Science acknowledges the phenomenon only since 1866, but in the arts the mixing of sensory impressions is much older, of course. The Romantics at the end of the eighteenth century indiscriminately use colours or flavours to describe moods and sounds;  for centuries heroic protagonists have felt fire flowing through their veins. And in everyday language synesthetic expressions like warm colours, bitter words or heavy footsteps have been established forever.

Dylan’s poetry is swarming with sensory blends. It’s the sixties, so at first one wonders to what extent it should be attributed to the influence of Baudelaire and Rimbaud, and/or drug use. In “Chimes Of Freedom” bolts strike shadows in the sounds, the sky cracks poems and the rain unravels tales. In “Love Minus Zero / No Limit” the beloved laughs like a flower and the wind is howling like a hammer, and in “Mr. Tambourine Man” the morning seems to be quite jingle jangle, the trees are frightened and one can hear the spinning across the sun – but then again, that’s the song in which the narrator admits: my senses have been stripped.

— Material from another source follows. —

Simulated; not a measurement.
{"material": "amorphous Si₀.₆Ti₀.₄O₁.₇₁N₀.₁₉ on 4H-SiC", "family": "amorphous insulators on GaN and silicon carbide", "design": {"channel": "4H-SiC", "host": "Si", "guest": "Ti", "share": 0.4, "nitrogen": 0.1}, "what": "one cell of amorphous Si₀.₆Ti₀.₄O₁.₇₁N₀.₁₉", "formula": "Ti16N8O68Si24", "method": "Quenched from the melt with the learned potential PET-MAD, which also gave the vibrations, and relaxed with its cell in r²SCAN (our DFT code). The gap with vibrations is from one snapshot, so its difference from the gap at rest is noisy. A gap is at Γ. It passes over one filled level for every 20 anions, and up to as many empty ones that are spread over fewer than ten atoms. The optical permittivity is from r²SCAN in VASP.", "check_against_measurements": {"summary": "Barriers for holes were compared with 18 photoemission values from three groups, mostly of simple oxides on GaN. A change of insulator within one group's values was 0.63 eV off, against 1.03 eV for predicting no change, but among the metal oxides alone it was hardly better than predicting no change. Barriers for electrons failed the same check (1.6 eV off, no better than no change), and oxynitrides, the interface's own dipole and the other properties are unchecked.", "properties": {"barrier for holes": {"bar": "missed, with an error in a change of 0.63 eV, where 0.5 was allowed and predicting no change gives 1.03", "least_change_taken_as_resolved": "0.65 eV"}}, "failed": {"barrier for electrons": "an error in a change of 1.63 eV, against a bar of 0.50 and 1.60 for predicting no change"}}, "known_limit": "Against 12 measured cases on GaN and SiC, ten of this method's conduction edges were within about 0.8 eV, as often high as low. MgO's was about 3 eV too low, and that of an oxide of Al and Ti 1.5 eV too high. So a change in the barrier for electrons between insulators was no better than predicting none.", "caveats": ["By our own rule, a cell is partly crystallised if its cations' strongest Bragg peak is over half a perfect crystal's. Glassy ones have 0.15 to 0.4 of it, and some lie between.", "The hybrid's gaps of these glasses can miss those of real films by about 2 eV either way. Silica's is 9.9 eV against a measured 8.9 (Afanas'ev and Stesmans, 2000), and MgO's barriers on GaN are 2.3 eV for holes and 0.1 for electrons, against a measured 1.2 and 2.8 (Supardan and colleagues, 2019)."], "quench_ps": 13.8, "partly_crystallised": false, "density_g_cm3": 2.41, "optical_permittivity_zz": 2.87, "gap_ev": {"r2scan": 3.662, "hse06": 4.8, "dielectric_dependent_pbe0": 6.513, "dielectric_dependent_pbe0_with_vibrations": 6.173}, "cations": {"Si": {"anions_around": 4.0, "median_bond_angstrom": 1.631}, "Ti": {"anions_around": 4.562, "median_bond_angstrom": 1.842}}, "largest_force_left_ev_angstrom": 0.049, "structure_from_learned_potential": {"lattice_angstrom": [[12.165, 0.0, 0.0], [0.0, 12.165, 0.0], [0.0, 0.0, 12.165]], "sites_fractional": [["N", 0.369, 0.7783, 0.3267], ["O", 0.3222, 0.2638, 0.3966], ["O", 0.7896, 0.4181, 0.5887], ["O", 0.834, 0.1965, 0.7384], ["Si", 0.4637, 0.5521, 0.5687], ["Si", 0.7422, 0.9867, 0.8838], ["Si", 0.3334, 0.3802, 0.6795], ["Si", 0.0254, 0.5272, 0.0646], ["O", 0.5242, 0.01, 0.4115], ["O", 0.2221, 0.8683, 0.9276], ["O", 0.4267, 0.8465, 0.8517], ["Ti", 0.4877, 0.1213, 0.1161], ["O", 0.5325, 0.9482, 0.6407], ["O", 0.353, 0.7402, 0.0361], ["Si", 0.3192, 0.247, 0.2639], ["Ti", 0.3182, 0.149, 0.8712], ["Si", 0.4028, 0.6424, 0.3391], ["O", 0.2418, 0.3581, 0.5832], ["O", 0.4119, 0.6324, 0.6647], ["Si", 0.79, 0.0917, 0.6698], ["O", 0.262, 0.146, 0.5715], ["Si", 0.9825, 0.29, 0.1437], ["O", 0.7155, 0.0225, 0.7568], ["Si", 0.9185, 0.2884, 0.7859], ["O", 0.5081, 0.5797, 0.0825], ["O", 0.1202, 0.597, 0.1285], ["Si", 0.36, 0.1472, 0.6621], ["O", 0.6172, 0.9474, 0.9124], ["O", 0.648, 0.4393, 0.7441], ["O", 0.1136, 0.4379, 0.3388], ["O", 0.8905, 0.0127, 0.6344], ["O", 0.1142, 0.2454, 0.4446], ["O", 0.6689, 0.5003, 0.9609], ["Si", 0.0387, 0.334, 0.3791], ["O", 0.2902, 0.6846, 0.8378], ["O", 0.4377, 0.426, 0.608], ["N", 0.6017, 0.5726, 0.5683], ["O", 0.8179, 0.8762, 0.8848], ["O", 0.1672, 0.093, 0.9078], ["Si", 0.0354, 0.8922, 0.3677], ["Ti", 0.3291, 0.3931, 0.9179], ["Ti", 0.5486, 0.8971, 0.7831], ["O", 0.6441, 0.7121, 0.9701], ["Ti", 0.7375, 0.7523, 0.8601], ["N", 0.0607, 0.4027, 0.1191], ["O", 0.0456, 0.9149, 0.5001], ["O", 0.5889, 0.8384, 0.2669], ["N", 0.3131, 0.472, 0.7844], ["Ti", 0.8701, 0.5176, 0.9282], ["O", 0.9527, 0.756, 0.6593], ["Ti", 0.7636, 0.1794, 0.057], ["Si", 0.105, 0.2067, 0.9572], ["Ti", 0.4707, 0.9162, 0.3087], ["O", 0.0215, 0.5231, 0.9287], ["O", 0.6845, 0.2652, 0.9443], ["O", 0.7742, 0.8062, 0.5212], ["O", 0.1312, 0.7974, 0.3442], ["O", 0.2723, 0.3527, 0.2019], ["Ti", 0.656, 0.7298, 0.5886], ["Si", 0.5766, 0.5988, 0.9702], ["O", 0.854, 0.3866, 0.8485], ["Ti", 0.9851, 0.043, 0.1396], ["O", 0.486, 0.5941, 0.8692], ["Si", 0.3257, 0.788, 0.9143], ["O", 0.8918, 0.5486, 0.0764], ["O", 0.9124, 0.66, 0.4664], ["O", 0.9128, 0.8416, 0.3456], ["O", 0.8298, 0.6381, 0.8525], ["Ti", 0.1045, 0.9491, 0.9024], ["O", 0.7797, 0.6205, 0.6415], ["N", 0.0588, 0.0029, 0.2808], ["O", 0.9495, 0.3806, 0.4631], ["Ti", 0.5687, 0.0541, 0.5458], ["Si", 0.6993, 0.5023, 0.6388], ["O", 0.2224, 0.2774, 0.9456], ["O", 0.0148, 0.2405, 0.8659], ["Si", 0.2506, 0.8429, 0.3057], ["O", 0.9732, 0.534, 0.6239], ["N", 0.6389, 0.7775, 0.7392], ["O", 0.9802, 0.2727, 0.277], ["O", 0.2328, 0.9116, 0.1873], ["Si", 0.9237, 0.415, 0.5869], ["Si", 0.3772, 0.598, 0.7881], ["Ti", 0.3652, 0.6068, 0.0982], ["Si", 0.6122, 0.7309, 0.3419], ["Si", 0.2347, 0.2547, 0.4977], ["Si", 0.1986, 0.0213, 0.2636], ["O", 0.8027, 0.0822, 0.9488], ["O", 0.3491, 0.0523, 0.7574], ["O", 0.0637, 0.9312, 0.7609], ["O", 0.3009, 0.4973, 0.0216], ["Si", 0.909, 0.6467, 0.5998], ["O", 0.4522, 0.9957, 0.1858], ["O", 0.3252, 0.5782, 0.2461], ["Ti", 0.9874, 0.902, 0.6363], ["O", 0.8577, 0.2946, 0.0947], ["N", 0.0491, 0.1796, 0.0814], ["O", 0.5325, 0.6312, 0.3037], ["O", 0.4134, 0.13, 0.9791], ["O", 0.0129, 0.954, 0.0172], ["Si", 0.8362, 0.7557, 0.4126], ["O", 0.5713, 0.7657, 0.4667], ["O", 0.9777, 0.3317, 0.6746], ["O", 0.3942, 0.5818, 0.4577], ["O", 0.2698, 0.9671, 0.3686], ["Ti", 0.1751, 0.4675, 0.2073], ["O", 0.4745, 0.1571, 0.597], ["O", 0.7085, 0.1112, 0.5668], ["Ti", 0.6218, 0.3774, 0.8834], ["O", 0.4742, 0.3651, 0.9256], ["O", 0.2413, 0.1413, 0.2328], ["O", 0.8497, 0.0828, 0.1566], ["O", 0.4392, 0.2233, 0.2124], ["O", 0.6322, 0.1402, 0.1174], ["O", 0.7417, 0.7016, 0.3356], ["N", 0.3466, 0.258, 0.7522]]}, "structure_after_r2scan": {"lattice_angstrom": [[12.172, -0.315, -0.119], [-0.315, 12.496, 0.098], [-0.119, 0.098, 11.969]], "sites_fractional": [["N", 0.3571, 0.7745, 0.3291], ["O", 0.3119, 0.2587, 0.3945], ["O", 0.787, 0.4264, 0.578], ["O", 0.8395, 0.1934, 0.7387], ["Si", 0.4633, 0.5505, 0.569], ["Si", 0.743, 0.9801, 0.8884], ["Si", 0.3334, 0.3766, 0.6807], ["Si", 0.0344, 0.524, 0.0601], ["O", 0.5183, 0.0113, 0.4174], ["O", 0.2192, 0.8575, 0.9212], ["O", 0.4226, 0.8402, 0.8462], ["Ti", 0.4891, 0.1294, 0.125], ["O", 0.5274, 0.9492, 0.648], ["O", 0.3543, 0.7353, 0.0338], ["Si", 0.3202, 0.2441, 0.2607], ["Ti", 0.3186, 0.1505, 0.8749], ["Si", 0.3952, 0.6454, 0.3406], ["O", 0.2406, 0.3533, 0.5822], ["O", 0.4147, 0.6276, 0.6645], ["Si", 0.7922, 0.0891, 0.6714], ["O", 0.2545, 0.1458, 0.5725], ["Si", 0.986, 0.2889, 0.1377], ["O", 0.7186, 0.0168, 0.7593], ["Si", 0.9218, 0.291, 0.7825], ["O", 0.5107, 0.5755, 0.0862], ["O", 0.1306, 0.5903, 0.1288], ["Si", 0.3555, 0.1484, 0.6634], ["O", 0.6184, 0.9354, 0.9163], ["O", 0.6544, 0.4398, 0.7433], ["O", 0.1245, 0.4301, 0.3372], ["O", 0.8876, 0.0127, 0.634], ["O", 0.103, 0.245, 0.4501], ["O", 0.6668, 0.4973, 0.9621], ["Si", 0.0378, 0.3341, 0.3786], ["O", 0.2893, 0.6749, 0.8348], ["O", 0.4374, 0.4265, 0.6093], ["N", 0.6018, 0.5723, 0.5661], ["O", 0.8195, 0.8768, 0.8911], ["O", 0.1661, 0.0929, 0.9109], ["Si", 0.0353, 0.9008, 0.3717], ["Ti", 0.3319, 0.3931, 0.9228], ["Ti", 0.5508, 0.8861, 0.7846], ["O", 0.6498, 0.7044, 0.9724], ["Ti", 0.744, 0.7488, 0.8638], ["N", 0.066, 0.4007, 0.11], ["O", 0.047, 0.9246, 0.5058], ["O", 0.5745, 0.8508, 0.2726], ["N", 0.3127, 0.4661, 0.7849], ["Ti", 0.8788, 0.5176, 0.9199], ["O", 0.9581, 0.7568, 0.6569], ["Ti", 0.7627, 0.1781, 0.0569], ["Si", 0.1077, 0.2048, 0.9538], ["Ti", 0.4577, 0.9229, 0.3134], ["O", 0.0294, 0.5311, 0.9219], ["O", 0.682, 0.2646, 0.9446], ["O", 0.7792, 0.8091, 0.5263], ["O", 0.1222, 0.8046, 0.3522], ["O", 0.273, 0.345, 0.195], ["Ti", 0.6601, 0.7263, 0.5914], ["Si", 0.5792, 0.592, 0.9722], ["O", 0.8614, 0.384, 0.8478], ["Ti", 0.986, 0.0472, 0.1409], ["O", 0.4846, 0.5909, 0.872], ["Si", 0.3206, 0.7802, 0.9095], ["O", 0.9007, 0.5383, 0.0708], ["O", 0.905, 0.669, 0.4588], ["O", 0.9099, 0.8543, 0.3466], ["O", 0.8336, 0.6397, 0.8532], ["Ti", 0.1081, 0.9466, 0.9079], ["O", 0.7828, 0.6209, 0.64], ["N", 0.0673, 0.0066, 0.2822], ["O", 0.9493, 0.3873, 0.4547], ["Ti", 0.5636, 0.0564, 0.5534], ["Si", 0.7004, 0.5039, 0.6338], ["O", 0.2283, 0.274, 0.9444], ["O", 0.0223, 0.2446, 0.859], ["Si", 0.2431, 0.8387, 0.3059], ["O", 0.973, 0.5414, 0.6134], ["N", 0.6426, 0.7735, 0.7409], ["O", 0.9804, 0.2736, 0.2732], ["O", 0.226, 0.9061, 0.1842], ["Si", 0.9209, 0.4233, 0.578], ["Si", 0.3754, 0.5929, 0.7882], ["Ti", 0.3696, 0.6053, 0.097], ["Si", 0.6034, 0.745, 0.344], ["Si", 0.2272, 0.2519, 0.4982], ["Si", 0.2059, 0.016, 0.2584], ["O", 0.7971, 0.0801, 0.9529], ["O", 0.3413, 0.0565, 0.7623], ["O", 0.0566, 0.936, 0.7672], ["O", 0.3014, 0.495, 0.0227], ["Si", 0.9105, 0.6509, 0.5942], ["O", 0.4451, 0.004, 0.1892], ["O", 0.324, 0.5744, 0.2446], ["Ti", 0.9807, 0.9045, 0.6384], ["O", 0.8609, 0.2913, 0.0879], ["N", 0.0496, 0.1821, 0.0793], ["O", 0.5234, 0.6457, 0.3022], ["O", 0.416, 0.1355, 0.9851], ["O", 0.0175, 0.9566, 0.0222], ["Si", 0.8323, 0.7663, 0.4118], ["O", 0.571, 0.7679, 0.4742], ["O", 0.9725, 0.3421, 0.6683], ["O", 0.3907, 0.5794, 0.4576], ["O", 0.281, 0.9622, 0.3632], ["Ti", 0.1842, 0.4602, 0.2035], ["O", 0.4704, 0.1542, 0.5992], ["O", 0.7066, 0.1117, 0.5697], ["Ti", 0.6223, 0.3757, 0.8839], ["O", 0.4755, 0.3648, 0.9281], ["O", 0.2515, 0.1333, 0.222], ["O", 0.8539, 0.0849, 0.16], ["O", 0.4445, 0.2298, 0.2198], ["O", 0.635, 0.1429, 0.1287], ["O", 0.7319, 0.7214, 0.3321], ["N", 0.3488, 0.2567, 0.751]]}, "run_times": ["r²SCAN and HSE06 on the channel's crystal in our DFT code (8 atoms): 8 s on 16 vCPUs (Intel Xeon).", "melt, quench and vibrations of the glass with PET-MAD, 6 runs (116 atoms): 1,697 to 2,317 s each on 4 vCPUs (AMD EPYC, Intel Xeon).", "r²SCAN relaxation of the glass in our DFT code, 6 runs (116 atoms): 208 to 825 s each on 16 vCPUs (AMD EPYC, Intel Xeon).", "levels of the glass in our DFT code, once with HSE06 and twice with dielectric-dependent PBE0, 6 runs (116 atoms): 332 to 835 s each on 16 vCPUs (AMD EPYC, Intel Xeon).", "melt and quench of the insulator on the channel with PET-MAD, 10 runs (281 atoms): 696 to 1,962 s each on 16 vCPUs (AMD EPYC, Intel Xeon).", "r²SCAN relaxation of the stack in our DFT code, 10 runs (377 atoms): 299 to 570 s each on 16 vCPUs (Intel Xeon)."]}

However, when the French symbolistes and hallucinogenic drugs have long been abandoned, the organs of perception continue to be disturbed. Not only in the songs, but also in interviews Dylan hints at synesthesia with some frequency.

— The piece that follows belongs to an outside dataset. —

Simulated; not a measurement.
{"material": "C49-TiSi₂ on CdZnTe₂(110)", "family": "semiconductors under one contact", "design": {"semiconductor": "CdZnTe2", "face": "(110)", "contact": "C49-TiSi2"}, "name": "C49-TiSi₂ on CdZnTe₂(110)", "semiconductor": "CdZnTe2", "semiconductor_face": "(110)", "contact": "C49-TiSi2", "contact_structure": "C49", "contact_space_group": "Cmcm", "spin": "none, so any magnetic order is left out", "terminating_element": null, "segregated_element": null, "method": "Periodic cells of alternating semiconductor and contact, each with two interfaces and its own orientation of the contact, which takes the strain. The learned potential PET-MAD chose each cell's endings and arrangement. Our DFT code then relaxed all but the semiconductor's middle in r²SCAN (PAW, 480 eV). A barrier joins r²SCAN's Fermi level to the bulk's HSE06 band edges through the electrostatic potential in that middle, with spin–orbit coupling in the valence edge. It and the interface energy are means of the cell's two interfaces. The interface energy is against the bulk semiconductor and the strained contact, whose strain energy is the learned potential's, at the chemical potentials given, which are in the middle of any range that is left free, and against the pure element for any added atoms. That with no reservoir has each cell at the potentials that favour it least, of those that the two crystals allow with the difference between the two mixed elements held as given. A relaxation has settled once its forces are under 0.12 eV/Å and the next step promises under 0.03 eV, or once they are under 0.35 eV/Å and two steps have gained under 0.03 eV.", "check_against_measurements": {"summary": "The calculated electron barriers were compared with 84 published values, for cleanly laid metals and a few silicides on 16 semiconductors, and their difference between two semiconductors under one contact was 0.42 eV off (root mean square), or 0.38 eV without two partly finished cases. Diamond, SiC, GaN and ZnO were then set aside, as their barriers had been 0.6 to 1.2 eV off in separate checks of changing the contact, and on the other eleven it was 0.30 eV off, against 0.58 eV for predicting none, with barriers that were 0.16 eV too low on average, and nearly 0.4 eV on ZnS, ZnTe and CdTe. The difference between two contacts on one III–V crystal was worse than predicting none, and so was that between two nitrides or other such compounds on Si or Ge. On Ge, counting a later comparison, six of the seven contacts that were calculated under 0.35 eV measure 0.49 to 0.60. The ordered alloys, InAs, GaSb, AlSb, AlP, BP, BAs, BeTe, CdSe, the polar faces of CdS, compound contacts on any of these but Si and Ge, hole barriers, interface energies and the effect of changing the face are unchecked.", "properties": {"electron barrier": {"bar": "missed, with an error in a change of 0.42 eV, against a bar of 0.40 and 1.50 for predicting no change, once two partly finished cases are counted", "least_change_taken_as_resolved": "0.45 eV"}}, "failed": {"a barrier's change between two contacts on one III–V crystal": "an error in a change of 0.22 eV, against a bar of 0.40 and 0.17 for predicting no change", "a barrier's change between two nitrides or other such compounds on Si or Ge": "an error in a change of 0.36 eV, against a bar of 0.40 and 0.26 for predicting no change"}}, "notes": ["every interface is clean and at 0 K; the search lets the outer 3 to 4 Å of each crystal mix, which for a reactive metal can take up most or all of the contact, as that may be only 11 Å thick", "the search is short and can miss the lowest arrangement, and the barriers have no image lowering or band bending", "the k-mesh is shifted to leave out the zone's centre, so states at a band's very edge aren't sampled; a negative barrier means that the Fermi level lies in the band, and its size is rough", "VASP supplied the band edges' small steps from the k-mesh to the true extrema, and the spin–orbit shift", "the two mixed elements' chemical potentials differ as the energies of formation of CdTe and ZnTe do, or as nearly as the contact allows", "CdZnTe₂ is an ordered crystal, which stands for the alloy with equal parts", "a parent compound's calculated gap is 0.2 to 0.4 eV too narrow, so this crystal's is probably narrower than the real alloy's"], "electron_barrier_eV": 0.52, "hole_barrier_eV": 0.96, "hse06_band_gap_eV": 1.48, "interface_energy_J_per_m2": 0.91, "interface_energy_with_no_reservoir_J_per_m2": 1.63, "values_are": "means over the cells", "cells_without_a_result": 0, "barrier_standard_error_eV": 0.08, "barrier_standard_error_is": "from the 0.14 eV by which such a contact's cells usually scatter", "chemical_potentials_against_the_elements_eV": {"Cd": -0.56, "Zn": -0.56, "Te": -0.56, "Ti": -0.83, "Si": -0.41}, "cells": [{"contact_face": "(010)", "contact_strains_percent": [2.7, -1.9], "area_angstrom2": 114.0, "formula": "Cd27Si89Te58Ti55Zn28", "electron_barrier_eV": 0.5, "hole_barrier_eV": 0.98, "interface_energy_J_per_m2": 0.9, "k_mesh": [4, 4, 1], "largest_force_eV_per_angstrom": 0.082, "relaxation_settled": true, "thickest_mixed_layer_angstrom": 0.0, "contact_atoms": 144, "contact_atoms_over_3.6_angstrom_from_the_semiconductors": 109, "structure_from_the_learned_potential": {"lattice_angstrom": [[8.936, 6.376, 0.0], [-8.936, 6.376, 0.0], [-4.34, 2.665, 50.312]], "species": ["Ti", "Ti", "Ti", "Ti", "Ti", "Ti", "Ti", "Ti", "Ti", "Si", "Si", "Si", "Si", "Si", "Si", "Si", "Si", "Si", "Si", "Si", "Si", "Si", "Si", "Si", "Si", "Si", "Si", "Ti", "Ti", "Ti", "Ti", "Ti", "Ti", "Ti", "Ti", "Ti", "Ti", "Cd", "Te", "Te", "Cd", "Te", "Cd", "Te", "Te", "Zn", "Zn", "Te", "Te", "Te", "Te", "Zn", "Zn", "Te", "Cd", "Te", "Cd", "Te", "Cd", "Te", "Cd", "Zn", "Te", "Zn", "Te", "Zn", "Te", "Zn", "Te", "Te", "Cd", "Te", "Cd", "Te", "Cd", "Te", "Cd", "Zn", "Te", "Zn", "Te", "Zn", "Te", "Zn", "Te", "Te", "Cd", "Te", "Cd", "Te", "Cd", "Te", "Cd", "Zn", "Te", "Zn", "Te", "Zn", "Te", "Zn", "Te", "Te", "Cd", "Te", "Cd", "Te", "Cd", "Te", "Cd", "Zn", "Te", "Zn", "Te", "Zn", "Te", "Zn", "Te", "Te", "Cd", "Te", "Cd", "Te", "Cd", "Te", "Cd", "Te", "Zn", "Zn", "Te", "Zn", "Te", "Zn", "Te", "Cd", "Cd", "Te", "Te", "Cd", "Te", "Te", "Cd", "Te", "Te", "Te", "Zn", "Zn", "Zn", "Zn", "Te", "Te", "Ti", "Ti", "Ti", "Ti", "Ti", "Ti", "Ti", "Ti", "Ti", "Si", "Si", "Si", "Si", "Si", "Si", "Si", "Si", "Si", "Si", "Si", "Si", "Si", "Si", "Si", "Si", "Si", "Ti", "Ti", "Ti", "Ti", "Ti", "Ti", "Ti", "Ti", "Ti", "Si", "Si", "Si", "Si", "Si", "Si", "Si", "Si", "Si", "Si", "Si", "Si", "Si", "Si", "Si", "Si", "Si", "Si", "Ti", "Ti", "Ti", "Ti", "Ti", "Ti", "Ti", "Ti", "Ti", "Si", "Si", "Si", "Si", "Si", "Si", "Si", "Si", "Si", "Si", "Si", "Si", "Si", "Si", "Si", "Si", "Si", "Si", "Ti", "Ti", "Ti", "Ti", "Ti", "Ti", "Ti", "Ti", "Ti", "Si", "Si", "Si", "Si", "Si", "Si", "Si", "Si", "Si", "Si", "Si", "Si", "Si",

The most cited interview excerpt comes from the March 1978 issue of Playboy and describes Dylan’s attempts to articulate the sound of Blonde On Blonde:

“The closest I ever got to the sound I hear in my mind was on individual bands in the Blonde on Blonde album. It’s that thin, that wild mercury sound. It’s metallic and bright gold, with whatever that conjures up.”

Pure synesthesia. In 2001 interviewer Rosenbaum delves further into his memory and searches his notes to write a piece for The Observer on Dylan’s preoccupation with sound. And then notices that Dylan is trying to capture the sound of light:

“That ethereal twilight light, you know. It’s the sound of the street with the sunrays, the sun shining down at a particular time, on a particular type of building. A particular type of people walking on a particular type of street. It’s an outdoor sound that drifts even into open windows that you can hear (…) usually it’s the crack of dawn.”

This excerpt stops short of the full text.